What does it mean to be in a completely new place? I've had a lot of questions from Batswana students about what expectations I had before coming here. They always seem to break into laughter mid-question imagining my presuppositions about Botswana : lions roaming freely down the street, dirt roads, water out of the communal well. The truth is I had no expectations. It's hard to come into a new place with a clean, polished whiteboard of a mind. I feel like I have done so, for better or for worse. How do you create expectations about a place you really know close to nothing about? You can't, and in the tradition of double-edged swords throughout our lives, here we run point-blank into another one. I haven't quite figured out what it means to be here. In fact, as that mind-bombarding question implicates, I haven't quite figured out where the hell I even am? This floating in the dark leaves me a little lost and feeling a little light, but I'm levitating and that's exciting, right?

As I use this post as a way to sort my own mind, burrow through the layers and layers of fresh produce on my mental shelves, I ask you to bear with me and maybe even think a little bit about what it really means to be somewhere.
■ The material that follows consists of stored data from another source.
DFT results

## GaTaO4 (Pnc2), (010) surface, 11.6 Å film
HISS results
ionization potential: 9.75 eV

## HfSnSSe3 (Pm), sheet, 2 layers
r²SCAN+D3(BJ) results
ionization potential: 6.22 eV

## PbSr₄S₅ (100) surface (I4/mmm), thickness t = 8.4 Å
r2SCAN results
ionization potential: 4.45 eV

## Ge₂SnF₈, neutral tin-on-germanium antisite in a sheet, 33-atom supercell
PBEsol results
remark: doubtful
ionization potential: 6.85 eV

## Zn2SiF8 (C2/m), (001) surface, 8.5 Å film
mBEEF results
ionization potential: 9.15 eV

## InAgSeTe (010) surface (Cc), thickness t = 4.4 Å
PBEsol results
ionization potential: 5.68 eV

## WMoAl2N4 (P3m1), (11-20) surface, 4.5 Å film
r2SCAN results
ionization potential: 3.54 eV

## LaNa₃Cl₆ (112̄0) surface (R3̄), thickness t = 10.5 Å
PBEsol results
ionization potential: 6.88 eV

The transience of this journey, the bell that's going to ring in six months and send me spinning back into Philadelphia surely plays a part. To really be somewhere, to really understand that I am in Botswana, does it mean I have to spend every second of every day seeing as much as I can, galavanting around the continent with a camera glued to my face? Or is it just as important to spend a good amount of time doing nothing? Sitting, watching, thinking. Is dynamism, movement, kinetics really superior to statis? Perhaps it's one of those 'balance' things. Of course I want to see as much as I can, I've always been one who runs into the arms of new experience. I'm just afraid it will all go zipping past in front of me too fast for me to reach out and grab hold of, let alone see. I'm perfectly okay with pulling the reigns and ambling through the new. The new is far too precious and delicate to just recklessly sprint through.
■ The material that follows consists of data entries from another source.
First-principles data

| crystal | symmetry | method | mean atomic volume [Å³/atom] |
|---|---|---|---|
| Ca2PdAl3 | R-3m | MACE-MPA-0 (machine-learned potential) | 20.4 |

Calculated properties

r2SCAN meta-GGA run on Mo (space group Im-3m), Br trapped at a vacancy, Br next to 14 Mo, including the vacancy's formation, Br taken from HBr with release of H2 (remark: not checked against measurements) finished: solution energy E_sol excluding zero-point energy = 4.03 eV, E_sol (with ZPE) = 4.02 eV
a mean-field microkinetic model on optB88-vdW//rev-vdW-DF2 (worse than guessing on published processes) run on thermal atomic layer deposition of iridium on Ir(111) with Ir(acac)(CO)₂ followed by O₃ and then H₂, doses: 10 Pa for 2 s then 100 Pa for 10 s then 100 Pa for 10 s, with 5 s purges, acac: acetylacetonate (remark: this model missed its lab check; the model has no sink for the precursor's carbon, so any that stays limits growth; no growth of Ir, with solid C favoured; that may be false, as this functional puts deposition too far uphill) finished: net Ir deposition per ALD cycle at 100 °C = 0.00 atoms/nm²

Another question relating to that huge, looming, umbrella of a one, is how did I end up here with two people I love immensely and find wonderful, entertaining, and amazing in every single way? How did Ilana, Daniel, and I (three people with completely different lives) end up going to Botswana together? It's totally nuts and impossible to wrap one's head around. The best Ilana and I could do to try and formulate an answer was bring back a hazy memory of a Saturday night at The Body when I slurred to Ilana, "Hey. I'm going to Botswana. Daniel might come too. Wanna come?" "YESSSSSS!" was her, as usual, grinning, smiley response.

About five months later and here we are at the University of Botswana refrectory lining up for pap, salty beef, and bug juice. It's wild, it's ridiculous, it's impossible, it's silly, but most of all, it's absolutely beautiful.

***

So, as I mentioned, I had my first class today. No, let me rephrase that. I was supposed to have my first class. It's been a while since I've had first day jitters, but as I stumbled through the puzzling lay out of UB trying to find Block 232 with an equally-confused Ilana by my side, the Monarch butterflies in my stomach through a rave. That proverbial blank whiteboard that I've entered this new environment with is itching to be covered with ink. Alas, as we were warned the professor did not show up (this is normal for the first week parents, do not fret). So Ilana and I collectively remembered the beautiful, often embarrassing innocence of elementary school for a few minutes and then made our way back to the Graduate Village. Our impressive herd of frustrated and enthusiastic exchange students will be meeting in about an hour with Charity, our communal mother here, and registration should be completed and classes should be sorted out. As I've learned here, however, "should" isn't a word that holds a lot of weight, so I'm not expecting much.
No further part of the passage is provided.